(Problem description): Copy each line from the data that has the word "remark" in it.

(Data):
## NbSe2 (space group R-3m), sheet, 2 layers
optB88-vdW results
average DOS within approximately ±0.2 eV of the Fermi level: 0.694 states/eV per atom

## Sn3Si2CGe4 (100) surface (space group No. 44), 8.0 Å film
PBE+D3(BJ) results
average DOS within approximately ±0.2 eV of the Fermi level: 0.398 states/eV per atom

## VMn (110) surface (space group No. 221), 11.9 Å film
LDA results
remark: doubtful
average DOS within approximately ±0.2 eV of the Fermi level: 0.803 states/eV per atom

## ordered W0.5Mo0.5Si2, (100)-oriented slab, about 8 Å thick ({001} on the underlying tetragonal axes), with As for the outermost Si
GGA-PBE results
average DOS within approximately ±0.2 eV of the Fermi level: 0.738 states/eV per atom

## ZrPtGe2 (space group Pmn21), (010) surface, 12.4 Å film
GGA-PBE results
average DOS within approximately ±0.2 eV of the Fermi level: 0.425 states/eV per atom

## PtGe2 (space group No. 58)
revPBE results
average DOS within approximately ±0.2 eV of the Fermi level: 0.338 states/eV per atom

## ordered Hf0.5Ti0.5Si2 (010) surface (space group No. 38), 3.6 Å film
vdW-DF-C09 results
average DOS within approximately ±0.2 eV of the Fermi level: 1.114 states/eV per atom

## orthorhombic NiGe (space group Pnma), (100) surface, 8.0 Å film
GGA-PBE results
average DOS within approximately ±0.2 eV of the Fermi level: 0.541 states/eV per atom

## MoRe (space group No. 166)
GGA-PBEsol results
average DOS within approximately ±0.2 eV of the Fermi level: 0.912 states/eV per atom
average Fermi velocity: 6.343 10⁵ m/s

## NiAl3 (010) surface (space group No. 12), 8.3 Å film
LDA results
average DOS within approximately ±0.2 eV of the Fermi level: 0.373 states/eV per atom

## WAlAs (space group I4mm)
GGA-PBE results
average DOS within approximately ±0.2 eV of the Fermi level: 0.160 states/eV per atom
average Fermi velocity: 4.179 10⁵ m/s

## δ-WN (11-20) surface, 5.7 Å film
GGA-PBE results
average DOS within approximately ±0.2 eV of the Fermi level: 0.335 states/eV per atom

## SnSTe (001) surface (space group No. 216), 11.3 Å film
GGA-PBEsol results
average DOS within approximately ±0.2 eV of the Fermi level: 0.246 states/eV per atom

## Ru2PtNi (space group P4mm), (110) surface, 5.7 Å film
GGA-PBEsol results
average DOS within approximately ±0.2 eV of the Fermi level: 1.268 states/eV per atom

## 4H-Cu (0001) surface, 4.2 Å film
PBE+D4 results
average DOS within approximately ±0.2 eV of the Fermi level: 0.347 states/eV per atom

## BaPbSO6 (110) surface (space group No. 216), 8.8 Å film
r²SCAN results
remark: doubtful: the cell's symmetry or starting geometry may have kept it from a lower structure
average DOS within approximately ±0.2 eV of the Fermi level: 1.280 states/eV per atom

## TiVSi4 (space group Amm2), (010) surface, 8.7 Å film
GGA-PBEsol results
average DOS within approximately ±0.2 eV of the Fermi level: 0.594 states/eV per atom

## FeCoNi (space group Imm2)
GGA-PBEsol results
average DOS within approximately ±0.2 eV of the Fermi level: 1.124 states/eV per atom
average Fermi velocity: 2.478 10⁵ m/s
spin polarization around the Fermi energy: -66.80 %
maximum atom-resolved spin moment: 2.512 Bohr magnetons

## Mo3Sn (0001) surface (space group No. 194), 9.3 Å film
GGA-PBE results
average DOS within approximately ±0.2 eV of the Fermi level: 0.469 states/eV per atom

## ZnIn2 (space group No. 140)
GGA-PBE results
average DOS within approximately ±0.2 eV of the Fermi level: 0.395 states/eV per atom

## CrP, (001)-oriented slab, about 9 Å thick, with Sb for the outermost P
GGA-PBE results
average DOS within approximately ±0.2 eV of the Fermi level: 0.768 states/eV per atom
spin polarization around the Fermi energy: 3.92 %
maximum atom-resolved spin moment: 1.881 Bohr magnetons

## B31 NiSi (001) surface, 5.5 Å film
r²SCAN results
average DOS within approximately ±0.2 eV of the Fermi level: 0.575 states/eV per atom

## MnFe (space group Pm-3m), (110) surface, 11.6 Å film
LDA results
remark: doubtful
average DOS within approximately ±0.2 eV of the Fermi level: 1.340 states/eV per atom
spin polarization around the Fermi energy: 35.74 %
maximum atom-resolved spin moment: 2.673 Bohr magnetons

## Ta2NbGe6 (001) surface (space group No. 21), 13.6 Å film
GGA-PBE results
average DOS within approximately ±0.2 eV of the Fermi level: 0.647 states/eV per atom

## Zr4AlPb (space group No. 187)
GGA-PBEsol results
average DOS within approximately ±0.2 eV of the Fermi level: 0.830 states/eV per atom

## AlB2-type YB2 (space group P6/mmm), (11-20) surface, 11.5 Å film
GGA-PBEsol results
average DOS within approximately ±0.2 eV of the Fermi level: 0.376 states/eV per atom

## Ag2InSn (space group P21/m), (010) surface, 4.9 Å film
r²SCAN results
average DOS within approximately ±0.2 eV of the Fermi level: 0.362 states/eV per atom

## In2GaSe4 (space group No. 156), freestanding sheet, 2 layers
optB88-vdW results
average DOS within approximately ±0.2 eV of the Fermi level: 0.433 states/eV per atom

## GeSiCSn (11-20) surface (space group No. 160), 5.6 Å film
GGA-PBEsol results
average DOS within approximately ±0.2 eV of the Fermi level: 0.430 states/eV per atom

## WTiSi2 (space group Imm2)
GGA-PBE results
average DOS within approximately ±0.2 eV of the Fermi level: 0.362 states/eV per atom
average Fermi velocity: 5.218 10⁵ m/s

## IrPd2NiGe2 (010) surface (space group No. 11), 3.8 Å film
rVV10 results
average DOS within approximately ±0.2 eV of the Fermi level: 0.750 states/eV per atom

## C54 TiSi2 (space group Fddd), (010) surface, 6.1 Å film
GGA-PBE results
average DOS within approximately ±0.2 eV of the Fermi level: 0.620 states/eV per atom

...

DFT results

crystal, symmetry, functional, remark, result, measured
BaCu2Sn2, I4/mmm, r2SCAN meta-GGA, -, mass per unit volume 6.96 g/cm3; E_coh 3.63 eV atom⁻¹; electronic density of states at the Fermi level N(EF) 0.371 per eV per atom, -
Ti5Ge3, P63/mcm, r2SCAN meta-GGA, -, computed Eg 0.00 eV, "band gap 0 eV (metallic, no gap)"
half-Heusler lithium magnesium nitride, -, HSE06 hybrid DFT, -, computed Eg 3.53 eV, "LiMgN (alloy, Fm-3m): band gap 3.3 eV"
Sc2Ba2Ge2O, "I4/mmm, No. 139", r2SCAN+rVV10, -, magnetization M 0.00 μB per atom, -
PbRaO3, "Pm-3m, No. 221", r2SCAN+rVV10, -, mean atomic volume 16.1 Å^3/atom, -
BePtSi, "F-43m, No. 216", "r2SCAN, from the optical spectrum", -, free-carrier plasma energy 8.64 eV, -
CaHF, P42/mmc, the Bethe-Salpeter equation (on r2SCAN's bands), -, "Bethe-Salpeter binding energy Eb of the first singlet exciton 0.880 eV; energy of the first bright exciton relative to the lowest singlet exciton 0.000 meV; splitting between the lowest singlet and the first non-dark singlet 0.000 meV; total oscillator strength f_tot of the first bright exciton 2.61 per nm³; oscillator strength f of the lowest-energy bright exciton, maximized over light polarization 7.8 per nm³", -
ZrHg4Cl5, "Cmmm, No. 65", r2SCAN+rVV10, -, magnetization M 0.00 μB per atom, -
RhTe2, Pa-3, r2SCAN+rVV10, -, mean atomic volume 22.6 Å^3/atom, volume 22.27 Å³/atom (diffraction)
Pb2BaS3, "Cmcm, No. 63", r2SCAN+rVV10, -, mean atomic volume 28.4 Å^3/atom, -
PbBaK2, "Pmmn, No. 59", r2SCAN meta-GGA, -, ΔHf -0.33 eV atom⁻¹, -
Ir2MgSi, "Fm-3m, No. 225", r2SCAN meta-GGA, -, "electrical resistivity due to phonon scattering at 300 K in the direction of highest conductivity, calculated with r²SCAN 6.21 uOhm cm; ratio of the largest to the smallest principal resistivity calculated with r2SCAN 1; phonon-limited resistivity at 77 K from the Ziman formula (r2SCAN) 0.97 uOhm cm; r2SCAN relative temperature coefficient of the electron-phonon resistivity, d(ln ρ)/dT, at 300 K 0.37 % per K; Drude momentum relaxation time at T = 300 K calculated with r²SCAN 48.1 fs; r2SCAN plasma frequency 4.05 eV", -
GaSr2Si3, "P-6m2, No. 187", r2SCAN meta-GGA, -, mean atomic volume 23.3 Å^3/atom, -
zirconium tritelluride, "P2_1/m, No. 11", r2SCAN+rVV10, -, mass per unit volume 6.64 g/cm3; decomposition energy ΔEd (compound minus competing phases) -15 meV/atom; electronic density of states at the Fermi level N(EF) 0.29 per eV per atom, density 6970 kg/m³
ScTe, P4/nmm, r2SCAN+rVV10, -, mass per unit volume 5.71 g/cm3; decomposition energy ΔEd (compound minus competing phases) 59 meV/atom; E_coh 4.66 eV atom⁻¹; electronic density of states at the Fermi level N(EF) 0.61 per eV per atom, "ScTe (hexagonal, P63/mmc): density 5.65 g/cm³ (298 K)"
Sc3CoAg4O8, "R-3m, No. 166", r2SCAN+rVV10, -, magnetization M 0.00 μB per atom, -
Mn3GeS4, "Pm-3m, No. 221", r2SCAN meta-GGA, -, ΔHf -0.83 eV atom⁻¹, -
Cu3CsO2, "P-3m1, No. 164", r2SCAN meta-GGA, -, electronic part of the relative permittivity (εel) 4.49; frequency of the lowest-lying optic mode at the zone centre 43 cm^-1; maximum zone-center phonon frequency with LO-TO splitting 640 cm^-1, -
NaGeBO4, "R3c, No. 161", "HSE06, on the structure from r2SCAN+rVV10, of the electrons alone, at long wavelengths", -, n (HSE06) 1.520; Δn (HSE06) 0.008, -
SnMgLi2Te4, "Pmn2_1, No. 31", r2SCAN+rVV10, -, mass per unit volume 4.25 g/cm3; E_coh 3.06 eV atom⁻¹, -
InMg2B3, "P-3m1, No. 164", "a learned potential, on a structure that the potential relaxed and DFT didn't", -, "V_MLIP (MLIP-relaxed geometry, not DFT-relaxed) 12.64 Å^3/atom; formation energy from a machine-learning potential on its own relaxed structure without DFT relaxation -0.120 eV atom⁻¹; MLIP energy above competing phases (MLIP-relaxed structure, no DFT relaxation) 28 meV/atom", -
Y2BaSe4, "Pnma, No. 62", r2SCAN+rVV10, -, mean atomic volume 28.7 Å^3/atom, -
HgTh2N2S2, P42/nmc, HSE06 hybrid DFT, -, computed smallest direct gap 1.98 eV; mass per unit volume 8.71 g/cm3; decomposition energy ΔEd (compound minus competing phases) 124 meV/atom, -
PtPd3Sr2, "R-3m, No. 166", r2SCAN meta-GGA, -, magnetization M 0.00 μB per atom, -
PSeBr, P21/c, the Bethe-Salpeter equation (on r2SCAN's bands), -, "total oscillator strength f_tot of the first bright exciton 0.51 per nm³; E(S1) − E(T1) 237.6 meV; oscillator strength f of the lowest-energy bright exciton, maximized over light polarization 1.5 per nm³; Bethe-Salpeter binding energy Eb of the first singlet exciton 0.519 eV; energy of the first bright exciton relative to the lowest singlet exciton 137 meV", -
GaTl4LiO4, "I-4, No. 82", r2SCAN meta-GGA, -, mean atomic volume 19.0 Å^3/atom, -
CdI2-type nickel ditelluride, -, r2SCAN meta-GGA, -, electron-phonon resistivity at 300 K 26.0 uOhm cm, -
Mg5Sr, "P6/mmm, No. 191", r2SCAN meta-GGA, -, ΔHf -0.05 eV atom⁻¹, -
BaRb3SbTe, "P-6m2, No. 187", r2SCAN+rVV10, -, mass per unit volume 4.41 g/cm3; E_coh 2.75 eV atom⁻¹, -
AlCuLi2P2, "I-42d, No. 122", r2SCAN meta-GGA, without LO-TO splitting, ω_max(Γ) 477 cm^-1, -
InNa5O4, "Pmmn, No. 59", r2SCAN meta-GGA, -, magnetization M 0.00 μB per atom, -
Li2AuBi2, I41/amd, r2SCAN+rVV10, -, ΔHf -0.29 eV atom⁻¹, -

---

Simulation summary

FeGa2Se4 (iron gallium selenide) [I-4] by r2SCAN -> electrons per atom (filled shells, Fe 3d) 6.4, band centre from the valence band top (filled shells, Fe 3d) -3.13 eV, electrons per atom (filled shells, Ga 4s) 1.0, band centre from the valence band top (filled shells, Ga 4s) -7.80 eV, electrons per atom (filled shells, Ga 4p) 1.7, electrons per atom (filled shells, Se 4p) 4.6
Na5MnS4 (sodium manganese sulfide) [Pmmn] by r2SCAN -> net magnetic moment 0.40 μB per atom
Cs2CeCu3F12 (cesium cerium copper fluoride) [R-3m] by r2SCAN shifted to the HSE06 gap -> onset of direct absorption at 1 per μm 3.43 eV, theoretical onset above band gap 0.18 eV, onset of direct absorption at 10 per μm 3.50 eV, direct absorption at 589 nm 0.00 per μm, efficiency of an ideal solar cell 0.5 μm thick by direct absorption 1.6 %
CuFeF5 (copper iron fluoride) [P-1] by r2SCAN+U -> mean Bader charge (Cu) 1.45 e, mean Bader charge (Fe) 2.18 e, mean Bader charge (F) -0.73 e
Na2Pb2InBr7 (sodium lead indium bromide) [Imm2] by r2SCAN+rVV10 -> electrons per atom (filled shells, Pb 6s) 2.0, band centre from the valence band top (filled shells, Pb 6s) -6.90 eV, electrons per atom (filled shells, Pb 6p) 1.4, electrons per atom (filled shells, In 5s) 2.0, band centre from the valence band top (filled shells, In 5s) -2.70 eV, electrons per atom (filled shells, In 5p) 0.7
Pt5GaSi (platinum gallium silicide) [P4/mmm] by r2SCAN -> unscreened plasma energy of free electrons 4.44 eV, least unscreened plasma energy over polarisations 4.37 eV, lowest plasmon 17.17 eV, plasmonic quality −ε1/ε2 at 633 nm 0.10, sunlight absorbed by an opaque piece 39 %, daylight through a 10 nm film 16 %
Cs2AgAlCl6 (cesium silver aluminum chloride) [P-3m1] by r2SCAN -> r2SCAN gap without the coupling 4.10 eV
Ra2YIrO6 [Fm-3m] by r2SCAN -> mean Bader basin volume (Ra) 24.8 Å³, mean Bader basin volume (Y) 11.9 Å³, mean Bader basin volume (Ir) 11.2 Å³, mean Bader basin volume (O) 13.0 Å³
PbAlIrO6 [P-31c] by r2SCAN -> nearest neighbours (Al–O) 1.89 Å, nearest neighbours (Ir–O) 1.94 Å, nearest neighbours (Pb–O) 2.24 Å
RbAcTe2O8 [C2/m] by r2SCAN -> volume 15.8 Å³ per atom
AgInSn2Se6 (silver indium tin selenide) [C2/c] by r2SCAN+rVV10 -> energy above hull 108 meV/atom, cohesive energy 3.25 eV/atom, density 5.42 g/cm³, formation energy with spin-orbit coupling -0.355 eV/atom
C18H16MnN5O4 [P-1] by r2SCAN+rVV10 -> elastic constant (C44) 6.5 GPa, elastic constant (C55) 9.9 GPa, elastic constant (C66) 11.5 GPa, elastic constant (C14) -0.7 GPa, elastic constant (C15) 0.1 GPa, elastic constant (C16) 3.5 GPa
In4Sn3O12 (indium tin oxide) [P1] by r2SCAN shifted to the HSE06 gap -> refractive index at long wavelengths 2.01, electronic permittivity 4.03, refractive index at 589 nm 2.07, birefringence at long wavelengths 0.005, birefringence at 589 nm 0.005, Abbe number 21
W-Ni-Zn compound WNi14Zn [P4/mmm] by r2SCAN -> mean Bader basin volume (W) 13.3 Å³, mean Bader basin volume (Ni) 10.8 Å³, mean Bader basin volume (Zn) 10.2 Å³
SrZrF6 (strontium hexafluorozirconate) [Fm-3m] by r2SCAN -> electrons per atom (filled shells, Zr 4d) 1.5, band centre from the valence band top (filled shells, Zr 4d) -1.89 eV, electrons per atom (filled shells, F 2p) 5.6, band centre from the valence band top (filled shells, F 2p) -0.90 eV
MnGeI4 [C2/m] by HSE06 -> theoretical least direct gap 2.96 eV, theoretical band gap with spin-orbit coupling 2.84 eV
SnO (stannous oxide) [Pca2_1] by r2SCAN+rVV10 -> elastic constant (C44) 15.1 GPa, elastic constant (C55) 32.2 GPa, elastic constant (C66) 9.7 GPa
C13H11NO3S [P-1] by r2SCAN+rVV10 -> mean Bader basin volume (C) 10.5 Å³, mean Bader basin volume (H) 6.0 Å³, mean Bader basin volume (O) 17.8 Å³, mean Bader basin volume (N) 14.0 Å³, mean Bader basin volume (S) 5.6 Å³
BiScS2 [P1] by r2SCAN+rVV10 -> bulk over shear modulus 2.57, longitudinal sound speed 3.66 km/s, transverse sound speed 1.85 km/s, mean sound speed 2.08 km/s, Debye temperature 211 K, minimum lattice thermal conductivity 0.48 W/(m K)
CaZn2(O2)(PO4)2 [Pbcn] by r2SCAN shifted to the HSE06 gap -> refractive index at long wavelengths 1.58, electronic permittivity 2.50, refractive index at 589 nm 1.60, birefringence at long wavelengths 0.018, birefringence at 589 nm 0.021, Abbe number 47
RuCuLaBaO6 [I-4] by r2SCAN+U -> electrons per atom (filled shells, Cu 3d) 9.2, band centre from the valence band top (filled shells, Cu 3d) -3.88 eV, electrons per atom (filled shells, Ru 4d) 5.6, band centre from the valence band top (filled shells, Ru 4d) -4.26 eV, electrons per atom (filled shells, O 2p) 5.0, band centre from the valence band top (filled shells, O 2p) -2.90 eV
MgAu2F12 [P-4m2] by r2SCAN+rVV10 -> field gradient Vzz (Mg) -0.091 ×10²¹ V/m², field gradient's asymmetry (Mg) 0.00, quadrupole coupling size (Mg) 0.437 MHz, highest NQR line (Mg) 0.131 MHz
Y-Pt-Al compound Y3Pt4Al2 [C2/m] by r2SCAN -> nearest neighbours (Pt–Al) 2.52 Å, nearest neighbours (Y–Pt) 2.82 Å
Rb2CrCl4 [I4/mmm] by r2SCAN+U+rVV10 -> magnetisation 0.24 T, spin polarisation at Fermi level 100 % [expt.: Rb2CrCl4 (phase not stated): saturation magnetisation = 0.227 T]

(Output for this task):
remark: doubtful
remark: doubtful: the cell's symmetry or starting geometry may have kept it from a lower structure
remark: doubtful
crystal, symmetry, functional, remark, result, measured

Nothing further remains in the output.